* _ACTIVITY_
List every person mentioned by name in the market text below, in order of appearance.

* _STUDY TEXT_
== Segment start ==
A look at the day ahead in European and global markets from Anshuman Daga
Friday is shaping up as a slow day.
Well, sort of. Equity markets are still licking their wounds, U.S. bond yields are at 11-year highs and the dollar is hovering near a two-decade peak.
Still, investors have probably had enough this week, with the Fed raising rates by 75 basis points as expected but jolting markets with a sobering outlook.
And the Bank of Japan took “decisive” action, making its first intervention in the foreign exchange market since 1998 to prop up the battered yen.
A host of central banks including the UK, Swiss and Norwegian raised interest rates this week, providing no signs that borrowing costs are nearing a peak.
The latest warning came from European Central Bank board member Isabel Schnabel who said inflation is set to rise further and price growth is likely to be more persistent than earlier thought.
While the ECB has raised rates by a combined 125 basis points over its last two meetings to fight inflation hovering near 10%, markets have priced in more increases.
More bad news came in from the UK.
British consumer confidence plunged to its weakest level since records began in the mid-1970s, putting more pressure on new finance minister Kwasi Kwarteng to deliver additional support for households, probably to the detriment of gilts.
== Segment end ==
* _DATASET EXTRACT_
== Segment start ==
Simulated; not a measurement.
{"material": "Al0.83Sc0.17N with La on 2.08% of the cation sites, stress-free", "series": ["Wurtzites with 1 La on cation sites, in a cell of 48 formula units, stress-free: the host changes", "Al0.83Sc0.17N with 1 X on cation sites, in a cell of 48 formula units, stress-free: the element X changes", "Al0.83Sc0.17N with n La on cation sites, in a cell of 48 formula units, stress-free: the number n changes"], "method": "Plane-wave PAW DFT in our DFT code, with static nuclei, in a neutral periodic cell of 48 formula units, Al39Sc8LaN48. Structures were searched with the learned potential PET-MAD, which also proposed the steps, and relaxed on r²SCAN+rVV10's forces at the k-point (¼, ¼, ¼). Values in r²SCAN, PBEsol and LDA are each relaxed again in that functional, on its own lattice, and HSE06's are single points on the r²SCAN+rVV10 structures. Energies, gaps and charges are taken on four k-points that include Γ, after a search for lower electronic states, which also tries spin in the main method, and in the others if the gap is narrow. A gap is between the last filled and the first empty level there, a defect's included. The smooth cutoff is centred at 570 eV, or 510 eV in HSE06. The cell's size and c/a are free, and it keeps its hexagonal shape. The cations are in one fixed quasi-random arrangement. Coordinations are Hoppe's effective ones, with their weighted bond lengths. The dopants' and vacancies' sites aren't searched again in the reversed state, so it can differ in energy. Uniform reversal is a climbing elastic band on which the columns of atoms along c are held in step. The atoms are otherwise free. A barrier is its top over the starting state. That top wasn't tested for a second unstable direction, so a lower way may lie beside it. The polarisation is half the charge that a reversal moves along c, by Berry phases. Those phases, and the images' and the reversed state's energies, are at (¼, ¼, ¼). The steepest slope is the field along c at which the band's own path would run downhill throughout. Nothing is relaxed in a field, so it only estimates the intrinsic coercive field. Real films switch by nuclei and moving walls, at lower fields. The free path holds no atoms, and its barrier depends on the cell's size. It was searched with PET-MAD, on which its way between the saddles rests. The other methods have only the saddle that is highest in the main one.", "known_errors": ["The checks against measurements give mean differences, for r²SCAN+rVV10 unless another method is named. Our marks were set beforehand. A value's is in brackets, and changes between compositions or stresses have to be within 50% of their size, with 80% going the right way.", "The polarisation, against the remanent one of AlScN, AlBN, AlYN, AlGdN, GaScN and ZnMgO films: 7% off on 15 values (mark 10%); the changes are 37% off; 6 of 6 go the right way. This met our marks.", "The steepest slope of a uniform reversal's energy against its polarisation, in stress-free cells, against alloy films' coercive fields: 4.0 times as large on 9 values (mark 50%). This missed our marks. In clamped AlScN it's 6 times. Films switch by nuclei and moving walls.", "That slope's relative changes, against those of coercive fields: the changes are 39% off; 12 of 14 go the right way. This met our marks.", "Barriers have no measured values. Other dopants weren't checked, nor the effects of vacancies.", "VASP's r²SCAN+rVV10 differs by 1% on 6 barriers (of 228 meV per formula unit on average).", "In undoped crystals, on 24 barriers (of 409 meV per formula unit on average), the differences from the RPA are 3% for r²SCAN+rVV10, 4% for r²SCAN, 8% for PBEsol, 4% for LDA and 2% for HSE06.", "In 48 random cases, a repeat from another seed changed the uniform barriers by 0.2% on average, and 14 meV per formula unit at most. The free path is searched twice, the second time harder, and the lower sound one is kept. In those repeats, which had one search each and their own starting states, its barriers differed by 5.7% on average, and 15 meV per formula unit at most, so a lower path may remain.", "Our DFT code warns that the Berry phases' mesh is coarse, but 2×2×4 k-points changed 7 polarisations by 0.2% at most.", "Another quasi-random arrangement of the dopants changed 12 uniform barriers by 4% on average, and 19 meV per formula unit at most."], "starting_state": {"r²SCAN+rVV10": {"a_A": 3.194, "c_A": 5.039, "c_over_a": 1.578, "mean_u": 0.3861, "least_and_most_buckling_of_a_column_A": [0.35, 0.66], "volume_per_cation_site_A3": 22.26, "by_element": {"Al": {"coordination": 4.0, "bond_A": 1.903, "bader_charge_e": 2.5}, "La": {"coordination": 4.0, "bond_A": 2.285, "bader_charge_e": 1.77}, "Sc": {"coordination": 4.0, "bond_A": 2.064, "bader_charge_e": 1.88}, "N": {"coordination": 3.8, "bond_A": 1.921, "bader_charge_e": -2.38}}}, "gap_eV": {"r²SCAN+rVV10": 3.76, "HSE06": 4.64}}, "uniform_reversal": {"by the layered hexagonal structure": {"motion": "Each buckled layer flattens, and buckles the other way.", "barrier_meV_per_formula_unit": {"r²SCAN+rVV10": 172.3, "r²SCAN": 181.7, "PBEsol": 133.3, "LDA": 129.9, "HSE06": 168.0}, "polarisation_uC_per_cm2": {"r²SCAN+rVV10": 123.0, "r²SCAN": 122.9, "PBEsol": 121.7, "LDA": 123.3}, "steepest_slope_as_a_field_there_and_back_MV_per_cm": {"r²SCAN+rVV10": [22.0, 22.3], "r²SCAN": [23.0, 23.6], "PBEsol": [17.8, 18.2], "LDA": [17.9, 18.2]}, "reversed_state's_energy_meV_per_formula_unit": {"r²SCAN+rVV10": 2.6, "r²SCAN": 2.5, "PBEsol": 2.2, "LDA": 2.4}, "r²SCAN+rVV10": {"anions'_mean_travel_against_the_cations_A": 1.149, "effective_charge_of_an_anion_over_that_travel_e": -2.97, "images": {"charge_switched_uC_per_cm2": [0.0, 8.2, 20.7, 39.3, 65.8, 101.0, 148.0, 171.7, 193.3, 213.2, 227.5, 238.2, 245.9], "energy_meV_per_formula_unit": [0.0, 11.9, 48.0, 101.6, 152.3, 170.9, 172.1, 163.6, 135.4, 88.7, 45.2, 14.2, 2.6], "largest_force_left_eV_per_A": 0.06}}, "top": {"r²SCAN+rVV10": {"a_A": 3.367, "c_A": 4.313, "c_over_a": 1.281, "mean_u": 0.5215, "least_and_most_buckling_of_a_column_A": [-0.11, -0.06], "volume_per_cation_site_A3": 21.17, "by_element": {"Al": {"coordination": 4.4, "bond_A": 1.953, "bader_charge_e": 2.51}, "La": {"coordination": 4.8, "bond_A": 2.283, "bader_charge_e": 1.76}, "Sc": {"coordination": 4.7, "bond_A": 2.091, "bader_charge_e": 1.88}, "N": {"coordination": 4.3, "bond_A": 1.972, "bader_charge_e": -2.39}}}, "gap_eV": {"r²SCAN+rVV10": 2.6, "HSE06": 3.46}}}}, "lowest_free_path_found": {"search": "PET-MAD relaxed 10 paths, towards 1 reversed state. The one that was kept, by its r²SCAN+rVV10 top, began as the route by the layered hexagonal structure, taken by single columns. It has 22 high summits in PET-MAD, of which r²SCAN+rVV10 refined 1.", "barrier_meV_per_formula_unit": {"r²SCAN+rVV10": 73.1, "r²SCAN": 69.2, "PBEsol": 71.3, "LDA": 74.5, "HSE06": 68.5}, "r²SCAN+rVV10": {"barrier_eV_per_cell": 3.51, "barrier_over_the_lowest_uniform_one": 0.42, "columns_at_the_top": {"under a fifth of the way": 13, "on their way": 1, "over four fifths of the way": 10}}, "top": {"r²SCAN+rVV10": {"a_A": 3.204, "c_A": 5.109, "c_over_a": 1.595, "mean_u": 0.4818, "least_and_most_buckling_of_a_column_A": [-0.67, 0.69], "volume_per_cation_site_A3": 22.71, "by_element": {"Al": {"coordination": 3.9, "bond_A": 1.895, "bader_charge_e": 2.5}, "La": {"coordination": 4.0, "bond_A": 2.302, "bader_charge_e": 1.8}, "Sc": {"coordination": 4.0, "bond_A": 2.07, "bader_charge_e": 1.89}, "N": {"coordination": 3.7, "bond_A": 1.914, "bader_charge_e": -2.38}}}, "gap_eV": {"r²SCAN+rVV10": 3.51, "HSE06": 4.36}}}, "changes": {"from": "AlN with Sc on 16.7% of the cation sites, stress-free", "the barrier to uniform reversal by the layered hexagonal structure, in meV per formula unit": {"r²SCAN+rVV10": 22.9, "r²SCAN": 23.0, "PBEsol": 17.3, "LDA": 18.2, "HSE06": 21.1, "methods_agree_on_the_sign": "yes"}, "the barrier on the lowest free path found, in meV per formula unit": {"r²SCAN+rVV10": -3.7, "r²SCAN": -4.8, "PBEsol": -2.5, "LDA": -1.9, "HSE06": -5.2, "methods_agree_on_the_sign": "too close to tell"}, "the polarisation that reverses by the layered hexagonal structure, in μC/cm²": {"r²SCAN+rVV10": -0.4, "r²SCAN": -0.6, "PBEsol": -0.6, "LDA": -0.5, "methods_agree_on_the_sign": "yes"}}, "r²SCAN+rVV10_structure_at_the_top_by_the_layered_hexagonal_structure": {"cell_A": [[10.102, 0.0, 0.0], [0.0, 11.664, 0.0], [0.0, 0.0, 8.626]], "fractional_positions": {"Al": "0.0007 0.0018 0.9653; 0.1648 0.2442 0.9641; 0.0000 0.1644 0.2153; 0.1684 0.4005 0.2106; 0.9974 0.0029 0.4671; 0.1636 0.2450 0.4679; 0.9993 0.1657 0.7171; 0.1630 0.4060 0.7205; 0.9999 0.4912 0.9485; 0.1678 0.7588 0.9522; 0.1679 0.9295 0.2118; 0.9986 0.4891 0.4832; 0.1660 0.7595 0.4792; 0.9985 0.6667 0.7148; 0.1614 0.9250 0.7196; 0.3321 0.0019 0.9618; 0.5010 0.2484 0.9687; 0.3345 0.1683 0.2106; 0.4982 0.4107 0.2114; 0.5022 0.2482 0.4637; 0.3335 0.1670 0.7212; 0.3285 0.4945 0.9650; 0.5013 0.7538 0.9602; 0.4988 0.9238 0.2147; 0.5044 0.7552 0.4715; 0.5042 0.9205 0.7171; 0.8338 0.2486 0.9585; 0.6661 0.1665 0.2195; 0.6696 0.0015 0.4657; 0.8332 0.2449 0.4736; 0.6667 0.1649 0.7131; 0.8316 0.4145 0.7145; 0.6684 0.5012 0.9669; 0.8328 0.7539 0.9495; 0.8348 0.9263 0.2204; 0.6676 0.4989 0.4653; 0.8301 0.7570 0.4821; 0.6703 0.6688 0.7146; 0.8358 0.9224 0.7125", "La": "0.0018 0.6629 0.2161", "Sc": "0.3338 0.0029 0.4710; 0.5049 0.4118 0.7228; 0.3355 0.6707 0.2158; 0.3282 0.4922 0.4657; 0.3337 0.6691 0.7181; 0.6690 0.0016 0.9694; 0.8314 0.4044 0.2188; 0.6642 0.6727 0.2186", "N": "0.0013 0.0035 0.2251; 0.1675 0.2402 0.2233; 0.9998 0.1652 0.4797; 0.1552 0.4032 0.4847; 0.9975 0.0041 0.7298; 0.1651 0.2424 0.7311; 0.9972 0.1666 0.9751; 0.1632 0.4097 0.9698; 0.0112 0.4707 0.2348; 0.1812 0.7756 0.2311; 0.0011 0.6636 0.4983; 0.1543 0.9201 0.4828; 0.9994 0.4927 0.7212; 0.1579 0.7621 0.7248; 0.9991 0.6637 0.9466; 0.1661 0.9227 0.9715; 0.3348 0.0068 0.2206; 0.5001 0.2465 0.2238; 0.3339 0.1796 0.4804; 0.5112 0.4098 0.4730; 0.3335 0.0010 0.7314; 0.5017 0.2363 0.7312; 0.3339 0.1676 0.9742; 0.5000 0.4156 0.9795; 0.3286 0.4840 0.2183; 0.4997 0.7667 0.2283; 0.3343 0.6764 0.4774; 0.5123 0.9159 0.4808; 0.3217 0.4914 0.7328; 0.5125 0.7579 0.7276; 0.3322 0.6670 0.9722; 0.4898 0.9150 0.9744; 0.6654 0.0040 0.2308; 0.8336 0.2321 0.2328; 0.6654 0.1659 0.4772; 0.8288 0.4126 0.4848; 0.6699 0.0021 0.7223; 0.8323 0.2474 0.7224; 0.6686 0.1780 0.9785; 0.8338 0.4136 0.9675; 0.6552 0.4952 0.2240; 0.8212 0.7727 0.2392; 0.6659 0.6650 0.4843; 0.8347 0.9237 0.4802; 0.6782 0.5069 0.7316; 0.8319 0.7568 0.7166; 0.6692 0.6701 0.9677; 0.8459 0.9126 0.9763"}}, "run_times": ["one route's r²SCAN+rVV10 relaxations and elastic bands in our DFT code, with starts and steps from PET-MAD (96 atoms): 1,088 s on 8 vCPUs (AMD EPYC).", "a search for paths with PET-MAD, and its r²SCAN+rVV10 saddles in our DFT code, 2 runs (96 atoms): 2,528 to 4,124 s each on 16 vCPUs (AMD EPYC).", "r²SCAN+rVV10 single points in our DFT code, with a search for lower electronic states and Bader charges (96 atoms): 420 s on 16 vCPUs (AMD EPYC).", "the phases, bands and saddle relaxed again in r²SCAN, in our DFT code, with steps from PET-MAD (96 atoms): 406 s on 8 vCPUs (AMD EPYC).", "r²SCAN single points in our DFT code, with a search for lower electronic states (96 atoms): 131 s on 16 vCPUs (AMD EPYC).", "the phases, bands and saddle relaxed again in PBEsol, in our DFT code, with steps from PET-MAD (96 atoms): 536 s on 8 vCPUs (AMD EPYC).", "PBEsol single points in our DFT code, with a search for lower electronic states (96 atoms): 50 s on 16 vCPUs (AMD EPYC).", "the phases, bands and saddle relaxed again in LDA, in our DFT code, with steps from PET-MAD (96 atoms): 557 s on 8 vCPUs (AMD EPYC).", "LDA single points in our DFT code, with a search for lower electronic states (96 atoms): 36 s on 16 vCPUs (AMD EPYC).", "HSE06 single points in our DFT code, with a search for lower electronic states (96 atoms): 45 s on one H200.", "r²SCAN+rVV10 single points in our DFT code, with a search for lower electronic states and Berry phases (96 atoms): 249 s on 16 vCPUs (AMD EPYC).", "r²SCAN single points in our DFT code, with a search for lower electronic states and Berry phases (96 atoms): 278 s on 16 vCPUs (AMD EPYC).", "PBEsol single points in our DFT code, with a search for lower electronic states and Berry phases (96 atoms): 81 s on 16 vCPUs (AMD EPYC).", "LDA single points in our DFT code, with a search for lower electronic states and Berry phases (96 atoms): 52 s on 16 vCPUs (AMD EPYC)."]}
== Segment end ==
* _RESPONSE BOX_
Anshuman Daga, Isabel Schnabel, Kwasi Kwarteng